So it was jarring to read a third of the way through his recent autobiography, A Global Life (PublicAffairs), that Wolfensohn was in despair on his 40th birthday. “I used my birthdays to reflect on my life, and at the end of four decades I felt confused and in some way unfulfilled. I was too busy on all fronts, frenetic in my approach to life, and certainly without balance or vision. All I wanted to do on this occasion was to hide and go to bed.” Thankfully, he chose instead to steer his life in a new direction.

Over the next three decades, the native Australian would establish himself in investment banking and play a major role in the arts, philanthropy, and even diplomacy, as a special envoy to the Middle East. But he is best remembered for his ten-year run as president of the World Bank.
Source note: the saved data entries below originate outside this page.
Simulation summary

compound  symmetry  theory  reflectivity (450 nm) [%]  reflectivity (550 nm) [%]  reflectivity (633 nm) [%]  reflectivity (650 nm) [%]
Y2ZrGa9  No. 123  r2SCAN  67  67  66  66
Sc4AgAu3  No. 166  r2SCAN  31  30  48  50
TiNb3  No. 123  r2SCAN  53  51  56  58
Dy2Rh3Si5  No. 72  r2SCAN  40  41  45  46
Ni2PtGe  I4/mcm  r2SCAN  56  64  65  66
Ag3Au5  No. 25  r2SCAN  39  83  92  92
La2Pd3GaAl4  No. 115  r2SCAN  52  57  58  60
Sc4Rh7P6  No. 229  r2SCAN  47  53  44  47
La2Rh4IrB4  Fmmm  r2SCAN  43  51  54  56
Sc3Zr2Al3  No. 71  r2SCAN  52  56  59  58
Ba2Pt4Zn5  No. 69  r2SCAN  48  55  56  56
Ti8C3N2  No. 12  r2SCAN  42  51  53  53
Cs3Ag2PdBr9  No. 164  r²SCAN+rVV10  8  18  38  38
SrNiPN  No. 129  r2SCAN  25  23  17  15
Fe2MnGe  No. 216  r2SCAN  44  48  51  51
Rh2Si  No. 62  r2SCAN  50  56  58  59
YPtSn3  No. 107  r2SCAN  60  64  62  62
LaNi2P4  I4/mmm  r2SCAN  46  47  46  46
Sc4Cu2Ga5  No. 10  r2SCAN  48  49  52  52
CrMnPd4Ga2  No. 123  r2SCAN  50  57  56  55
Ca2MgGa7  No. 115  r2SCAN  61  64  59  59
Ag3Au3Zn10  No. 189  r2SCAN  77  79  81  81
TiPt6In  P4/mmm  r2SCAN  66  64  61  60
CuRhSe4  No. 12  r2SCAN  54  58  60  60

DFT results

Formula & Symmetry & Functional & Unscreened Drude plasma energy [eV] & Smallest principal value of unscreened ħω_p [eV] & Lowest volume plasmon energy Ep [eV] & Absorptance averaged over the solar spectrum in the opaque limit [%] & Luminous transmittance of a 10 nm thick film [%] & Width of the energy range where the principal components of Re ε differ in sign [eV] \\
\hline
Ce2NbReN6 & P2_1/c, monoclinic & DFT-r2SCAN & 2.62 & 2.36 & 13.90 & 55 & 30 & 0.00 \\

First-principles data

| Formula | Space group | Case | Method | Remark | V/N [Å³/atom] | observed |
|---|---|---|---|---|---|---|
| WNi4Al3 | I4/mmm | uniaxially strained by -1% along [001] | r²SCAN+rVV10 | - | 12 | - |
| VPt7 | Fm-3m | 4 GPa | optPBE-vdW | - | 15 | - |
| Ta8In | I4/mmm | - | MACE-MPA-0 (machine-learned potential) | - | 19 | - |
| dicadmium stannate (Cd2SnO4) | Fddd | - | GGA-PBEsol | - | 14 | Cd2SnO4 (Pbam): volume = 12.51 Å³/atom (diffraction) |
| MgZrPdAg | F-43m | - | vdW-DF-cx | - | 18 | - |
| BaMg2LaFe | P4/mmm | ordered variant in P4/mmm | GGA-PBEsol | - | 27 | - |
| Ta3Co5 | Cmmm | - | MACE-MPA-0 (machine-learned potential) | - | 13 | - |
| Pd3Se4 | Fd-3m | - | BEEF-vdW | - | 22 | - |
| SrPtP6 | C2/m | - | PET-OMat-S (machine-learned potential) | - | 22 | - |
| Ru2MoCrN4 | P-6m2 | - | SevenNet-l3i5 (machine-learned potential) | - | 10 | - |
| InGa2BP4 | P-4m2 | - | r²SCAN | - | 19 | - |
| molybdenum monoboride (MoB) | I4_1/amd | - | PET-OMat-S (machine-learned potential) | - | 10 | volume = 10.23 Å³/atom (diffraction) |
| Cu3IrCd8 | Pm-3m | - | optB86b-vdW | - | 21 | - |
| 4H-zinc(II) sulfide | - | - | GGA-PBEsol | - | 19 | volume = 19.81 Å³/atom (4-layer polytype, diffraction) |
| CoVAl | I4mm | - | MACE-MPA-0 (machine-learned potential) | - | 12 | - |
| Mo3Si4Ge2 | C2 | - | GGA-PBEsol | - | 14 | - |
| Pt5Zn3 | Cmmm | uniaxially strained by -1% along [001] | GGA-PBEsol | - | 14 | - |
| TaPtTe5 | Cmcm | (010)-plane biaxial strain: -3% | rev-vdW-DF2 | - | 27 | - |
| YLu3Cu4C4 | Cmmm | - | r²SCAN | - | 15 | - |
| orthorhombic iron disilicide | - | (010)-plane biaxial strain: -3% | r²SCAN | - | 12 | unstrained FeSi2 (Cmce): volume = 12.54 Å³/atom (diffraction) |
| NbPdSi | Pnma | (001)-plane biaxial strain: +1% | HSE12 | - | 15 | - |
| NbRu3 | I4/mmm | -3.6% uniaxial strain along [001] | LDA | - | 14 | - |
| ZrHfCu | P4/nmm | - | GGA-PBEsol | - | 18 | - |
| CoMnO2F2 | Cmmm | - | r²SCAN+rVV10 | not the ground state | 11 | - |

Simulation summary

| formula | space group | system | experimental value | functional | result |
|---|---|---|---|---|---|
| Nb$_3$WS$_4$Se$_4$ | - | atomically thin sheet | - | GGA-PBE | theoretical band gap 0.0 eV |
| Al$_7$P$_3$As$_4$ | C2 | - | - | SevenNet-l3i5 (machine-learned potential) | lowest optical phonon at the zone centre (negative if imaginary) 91.92 cm⁻¹ |
| CsCl-type CsI | Pm-3m | - | shear modulus 7.24 GPa (CsCl type, 298 K, Hill average of measured single-crystal constants, ultrasonic pulse), Young's modulus 18 GPa, C11 27.4 GPa (at 4.2 K, on a single crystal), C12 6.61 GPa (CsCl type, single crystal, 298 K) | r²SCAN | hole mass (harmonic mean over directions) 1.009 m_e; shear modulus (Hill average) 7.49 GPa; Young's modulus (Hill average) 18.67 GPa; elastic constant C11 24.27 GPa; elastic constant C12 6.24 GPa |
| GaAlNP | P3m1 | - | - | PET-OMAD-S (machine-learned potential) | volume 15 Å³ per atom |
| BaPbSr$_2$Hf$_4$O$_{12}$ | I4/mmm | under biaxial strain of +1% in the (001) plane | - | r²SCAN | electron effective mass 0.83 electron masses |
| ZrZn$_3$ | Fm-3m | - | - | PET-MAD-S 1.6 (machine-learned potential) | shear modulus (Hill average) 25.14 GPa; Young's modulus (Hill average) 69.02 GPa; elastic constant C11 123.4 GPa; elastic constant C12 75.57 GPa; elastic constant C13 72.16 GPa; elastic constant C33 125.9 GPa |
| GeSiO4 | I-4 | +1.2% biaxial strain in the (110) plane | - | r²SCAN | volume 16 Å³ per atom |
| TaRu$_2$Al | P4/mmm | [100] axis strained uniaxially by +1.5% | - | GGA-PBE | density of states within about 0.2 eV of the Fermi level 0.254 states/eV per atom; mean Fermi velocity 4.096 10⁵ m/s; energy relative to the unstrained cell 3.276 meV/atom; uniaxial stress, positive in tension 4.706 GPa |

With r2SCAN+rVV10, we obtain for hexagonal SrPtSb(10-11) surface [P-6m2] (terminated by Sb over Sr) a work function of 4.10 eV.
With r2SCAN, we obtain for tetragonal Sr4ZnIn3(110) surface [P4/mmm] (terminated by Sr4ZnIn3 over Sr4ZnIn3) a surface energy of 0.60 J/m².
Calculations on S on Zn's site in Zn5SeS4 [I-4m2] (site 4e at 0 0 0.2) with r2SCAN with HSE06 band edges yield a transition level above valence band (-1/-2) of 2.04 eV and a transition level below conduction band (-1/-2) of 1.00 eV.
With HSE06, we obtain for baddeleyite-type titanium dioxide(100) surface [P21/c] (terminated by O over Ti, from the bulk band edges) an electron affinity of 4.91 eV. In experiments on TiO2 (phase not stated), the electron affinity is 4.1 eV.
Calculations on Te as a dilute alloying solute in MAX-phase chromium aluminum carbide with r2SCAN (remark: it replaces Al; with a chemical potential of -0.51 eV for the replaced atom) yield a heat of solution from its element of 1.52 eV.
With HSE06, we obtain for the (0001) surface of Rb3V2Br9 [P63/mmc] (ending in Rb over 3 Br, from the bulk band edges) an electron affinity of 4.57 eV.
Calculations on a hydrogen interstitial defect (H_i) in 2H-tungsten diselenide [P63/mmc] with HSE06 yield a transition level above valence band (+1/0) of 1.15 eV and a transition level below conduction band (+1/0) of 0.37 eV.
With r2SCAN+rVV10, we obtain for rhombohedral Na2TeBr6 [R-3] a volume of 30.6 Å³ per atom.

Calculations on orthorhombic BaF2 (Pnma) with r²SCAN yield a vibrational frequency with the highest IR intensity of 148 cm⁻¹, an infrared intensity I_IR of the strongest IR-active phonon of 167 km/mol, a total infrared absorption intensity of 682 km/mol and an ω_LO,max of 377 cm⁻¹. Experimentally, BaF2 (fluorite, Fm-3m) has a zone-centre LO phonon of 334 cm⁻¹ (far-IR reflectance).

Taking over a sclerotic, insular institution with 10,000 employees, he remade it into a far more effective organization, championing such causes as debt relief for poor nations and the opening of rich countries’ markets to exports from developing nations. For him and his wife, Elaine, the service was “the most important period in our lives . . . my decade at the Bank was the reason for my life.”

Wolfensohn emerges from these engaging pages as thoughtful, compassionate, hugely entrepreneurial, and very well-connected. But you don’t want to get on his wrong side, as his description of a blowup with an “imperious” Condoleezza Rice demonstrates after she upbraided him and then tried to calm the waters: “I stopped her. ‘I’m 72 years old. I have been negotiating at a reasonably high level for forty years. I know when I am in, and I know when I am out, so please don’t tell me that I am in. Don’t tell me that I’m a trusted adviser.’ ” Spoken like a true player.